RBC Capital Markets has downgraded discoverIE Group PLC (LSE:DSCV) from ‘outperform’ to ‘sector perform’, arguing that a 50% rally since the end of March has returned the electronics components supplier’s valuation to its long-term average, leaving little room for further re-rating.
The bank kept its price target at 800p, just 50p above the current share price, reflecting a price-to-earnings ratio of 18x applied to its 2027 earnings forecast, in line with the stock’s 10-year average and a slight premium to RBC’s UK coverage average of 16.9x.
RBC upgraded discoverIE in April 2025 when tariff-driven market turbulence pushed the shares to a 30% discount to that 10-year average, creating what it saw as a clear buying opportunity.

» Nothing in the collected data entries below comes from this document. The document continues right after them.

Simulation summary

Crystal & Symmetry & System & Method & Remark & Result \\
\hline
diamond-cubic Ge & No. 227 & H in an interstitial position, net charge +1 per defect, number density 1 x 10^20/cm^3, scattering by free charge carriers excluded & HSE06 (partly with r2SCAN force constants) + T-matrix and Boltzmann transport & the same calculation in r2SCAN missed its lab check on dopants that give free carriers; rough, as an atom is too loosely held to be harmonic & lattice thermal conductivity at 300 K (free paths limited by boundaries to 20 nm) 7.99 W/(m K); lattice thermal conductivity at 300 K (free paths limited by boundaries to 100 nm) 17.2 W/(m K); lattice thermal conductivity at 300 K (free paths limited by boundaries to 1000 nm) 32.0 W/(m K) \\
amorphous SiOCN with 11% H (modelled as Si40O40N18C10H14) & - & one Ne atom, at one cell's bottleneck, in a ring of 8 Si, 1 C, 2 N and 5 O atoms, centred 2.13 Å from the nearest atom of the undisturbed glass, closest contact Ne to H 2.23 Å & r2SCAN on r2SCAN+rVV10 geometries & not checked against measurements; the glass is a bond-switching model & barrier to permeation (highest point of the easiest path through the glass, relative to the free gas) 0.10 eV; barrier to diffusion (highest point of the easiest path through the glass, relative to the lowest site) 0.16 eV \\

Computed values

| compound | symmetry | theory | net magnetic moment μ [Bohr magnetons per atom] | experiment |
|---|---|---|---|---|
| MoLa₃O₆ | #148 | r2SCAN+U | 0.00 | - |
| Cr₂F₅ | #15 | r2SCAN+U | 0.00 | - |
| monoclinic CuNb2O6 | P21/c | DFT-r2SCAN | 0.00 | - |
| tetragonal CeC2 | I4/mmm | DFT-r2SCAN | 0.00 | - |
| FeCu₂Ba₂F₁₂ | #2 | DFT-r2SCAN | 0.00 | - |
| CuBaF₄ | #36 | DFT-r2SCAN | 0.00 | - |
| Ba2Yb(BO3)2Cl | P21/m | DFT-r2SCAN | 0.08 | - |
| GdNHBr | P63mc | r2SCAN+rVV10 | 0.00 | - |
| 6H-FeBaO₃ | - | DFT-r2SCAN | 0.67 | FeBaO3 (cubic perovskite, Pm-3m): saturation moment per atom 0.7 μB (powder, in a saturating field, magnetisation) |
| GdTe | #225 | r2SCAN+rVV10 | 0.00 | - |
| SrCs₅ | #65 | DFT-r2SCAN | 0.04 | - |
| NiPtIrO6 | P-31c | DFT-r2SCAN | 0.11 | - |
| Mo₂TlO₂Cl₇ | #59 | r2SCAN+U+rVV10 | 0.00 | - |
| RuAg₂Br₆ | #148 | r2SCAN+rVV10 | 0.22 | - |
| Ba2CuO3 | Immm | DFT-r2SCAN | 0.00 | - |
| Ba4Mo3O10 | I4/mmm | DFT-r2SCAN | 0.00 | - |
| CoCa | #166 | r2SCAN+rVV10 | 0.00 | - |
| Al₂Ti₆N | #164 | DFT-r2SCAN | 0.00 | - |
| Y2MoCrSi2C | Cm | DFT-r2SCAN | 0.00 | - |
| V₃As₂ | #83 | DFT-r2SCAN | 0.20 | - |
| Co₁₂Sc₂P₇ | #174 | DFT-r2SCAN | 0.29 | - |
| Pu2TeI2 | R-3m | r2SCAN+rVV10 | 2.39 | - |
| PaCoAgO₄ | #74 | r2SCAN+U | 0.00 | - |
| pyrochlore Ir₂La₂O₇ | - | DFT-r2SCAN | 0.00 | - |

At the DFT-r2SCAN level, Cr4AlCoS8 (F-43m, No. 216) shows a mean spins with what they induce (Co) of 2.14 μB and a mean spins with what they induce (Cr) of 3.02 μB.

When orthorhombic K4SnO3 [Pbca, orthorhombic] is calculated with r²SCAN, the electrons per atom (filled shells, O 2p) is 5.2 and the band centre from the valence band top (filled shells, O 2p) is -1.99 eV.
When Ba2YCrO6 [Fm-3m] is calculated with r2SCAN+U, the electrons per atom (filled shells, Ba 5p) is 5.9, the band centre from the valence band top (filled shells, Ba 5p) is -10.94 eV, the electrons per atom (filled shells, Y 4d) is 1.4, the band centre from the valence band top (filled shells, Y 4d) is -2.86 eV, the electrons per atom (filled shells, Cr 3d) is 3.9 and the band centre from the valence band top (filled shells, Cr 3d) is -3.73 eV.
We ran r2SCAN+rVV10 on Ba2MgBiAs [Cmc21] and found that its electrons per atom (filled shells, Ba 5p) is 6.0, its band centre from the valence band top (filled shells, Ba 5p) is -13.59 eV, its electrons per atom (filled shells, Bi 6s) is 1.8, its band centre from the valence band top (filled shells, Bi 6s) is -9.90 eV, its electrons per atom (filled shells, Bi 6p) is 4.9 and its band centre from the valence band top (filled shells, Bi 6p) is -1.38 eV.
We ran r2SCAN+U on tetragonal AlCrSbO6 [P42nm, tetragonal] and found that its electrons per atom (filled shells, Sb 5p) is 1.1, its band centre from the valence band top (filled shells, Sb 5p) is -5.25 eV, its electrons per atom (filled shells, O 2p) is 5.0 and its band centre from the valence band top (filled shells, O 2p) is -3.14 eV.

The group delivered solid results for the financial year ending March 2026, broadly in line with consensus expectations, though RBC noted that underlying earnings before interest, tax and amortisation (EBITA) remained 4% below its own post-tariff forecast set a year earlier and 9% below its pre-tariff estimate.
The growth outlook for the year ahead is more encouraging, with RBC forecasting EBITA rising 18% in the financial year to March 2027, supported by the completed acquisition of Trival in April and the pending completion of 3G over the coming months.
However, roughly half of that EBITA growth is acquisition-driven rather than organic, and with higher financing costs diluting the benefit at the earnings per share level, RBC forecasts EPS growth of only 8%.
Organic momentum is nonetheless picking up, with orders growing 14% and sales 5% in the fourth quarter, and management flagging continued positive growth in the first weeks of the new financial year.
RBC forecasts organic revenue growth of 5% for the year and sees the group’s EBITA margin expanding steadily from 13.8% in 2026 to 15.7% by 2029, still short of management’s longer-term 17% target for 2030.
Net debt to EBITDA is expected to reach 1.8x by the end of the 2027 financial year following the acquisitions, leaving capacity for further bolt-on deals but probably not at the scale of recent transactions without an equity raise.